_Task goal_:
Using the case summary of United States v. McGregor below, answer these questions briefly.
1. Which three opinions does the background section say are analyzed to harmonize quid pro quo standards?
2. According to the table of issues, what was held on the viability of one-sided promises or solicitations?
3. What citation is listed for Evans v. United States under "Key Cases Cited"?

_Text_:
★ ★ ★ ★ ★

United States v. McGregor
879 F. Supp. 2d 1308
M.D. Ala.2012Background
- This public-corruption case involves federal-programs bribery, extortion, and related offenses where campaign contributions were alleged as bribes.
- Jury instructions defined quid pro quo and distinguished between agreement, promise, and solicitation.
- Indictment alleged bribes tied to campaign contributions to influence official acts by politicians.
- Courts have treated campaign contributions as potentially criminal bribes but under heightened standards to protect political speech.
- The opinion analyzes McCormick, Evans, and Siegelman to harmonize quid pro quo standards in campaign-contribution contexts.
- The court emphasizes clarity in law to avoid chilling legitimate political speech and discusses the need for explicitness and materiality in certain quid pro quo theories.
Issues
| Issue | Plaintiff's Argument | Defendant's Argument | Held |
|---|---|---|---|
| Quid pro quo standard for campaign contributions | McCormick requires explicit quid pro quo | Evans allows implied quid pro quo | Nuanced standard; agreement requires specificity; promises/solicitations may be explicit and material |
| One-sided promises or solicitations viability | Promises/solicitations alone cannot establish crime | Such acts can violate unless explicit and material | Promissory/solicitatory quid pro quo valid if explicit and material |
| Does Evans apply to campaign-contribution context | Evans dilutes McCormick | Evans applies; not limited to non-campaign contexts | Court treats Evans as applicable to campaign contributions with clear distinctions |
| Role of explicit vs. implicit quid pro quo | Explicitness essential | Implicit forms acceptable if intended and understood | Explicitness not always required; inference from conduct permitted; but materiality needed for promises/solicitations |
Key Cases Cited
- McCormick v. United States, 500 U.S. 257 (1991) (quid pro quo necessary for extortion; explicit promise/undertaking required in bribery)
- Evans v. United States, 504 U.S. 255 (1992) (inducement not required; quid pro quo may be inferred from actions; explicitness not always needed)
- United States v. Siegelman, 640 F.3d 1159 (11th Cir. 2011) (rejects pure express-quid-pro-quo requirement; explicitly rejects undue burden of memorialization)

★ ★ ★ ★ ★

_Supplied information_:
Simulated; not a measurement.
{"formula": "Ca2Mg6Sn3", "space_group": "P-62m", "property": "Bader charges", "method": {"name": "r²SCAN, with Bader's analysis of the density", "program": "our DFT code", "known_error": "In our tests on over 100 crystals, our DFT code's and VASP's mean charges of an element differed by 0.01 e in the median, and by about 0.3 e at most, in perchlorates, where our DFT code's match a calculation with all the electrons."}, "notes": ["Sites are numbered by element in the order of the structure's list, and are given only where an element's atoms differ by 0.05 e or more.", "A Bader charge is not an oxidation state: in a salt it's usually smaller, and in an alloy it also counts how the atoms share the space.", "Our own script averages the atoms' charges, and gives any maximum of the density on a bond between two like atoms of a non-metal or metalloid to those atoms.", "Electrons between the atoms, as in an electride, count as an atom's unless the density has a maximum there.", "The values leave out spin–orbit coupling."], "values": {"mean_charges_e": {"Ca": 1.41, "Mg": 1.23, "Sn": -2.98}, "charges_of_unlike_sites_e": {"Mg1": 1.08, "Mg2": 1.37}, "mean_basin_volumes_Å3": {"Ca": 17.3, "Mg": 11.0, "Sn": 60.2}, "electrons_outside_the_atoms_per_formula_unit": 1.25}, "structure": {"cell": {"a": 8.549, "c": 4.677}, "sites": [["Ca", "2c", "1/3", "2/3", 0], ["Mg", "3f", 0.2009, 0, 0], ["Mg", "3g", 0.7151, 0, 0.5], ["Sn", "3g", 0.3837, 0, 0.5]], "relaxed_in": "r²SCAN", "starting_structure": "a calculated one from the Alexandria database"}, "ground_state": {"method": "r²SCAN", "program": "our DFT code", "energy_above_hull_meV_per_atom": 108, "magnetic_order": "none"}, "notes_on_the_results": {"notes": ["The density has maxima away from the nuclei, whose 1.25 electrons per formula unit belong to no atom.", "The basins leave out 5% of the cell, where the density is under 0.001 electrons per bohr³ or belongs to no atom."]}, "run_times": {"this_property": ["Our DFT code, r²SCAN single point with Bader charges (11 atoms, 396 k-points): 67 s on 4 vCPUs (Intel Xeon)."]}}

★ ★ ★ ★ ★

_Task answer_:
1. McCormick, Evans, and Siegelman.
2. A promissory or solicitatory quid pro quo is valid if explicit and material.
3. 504 U.S. 255 (1992).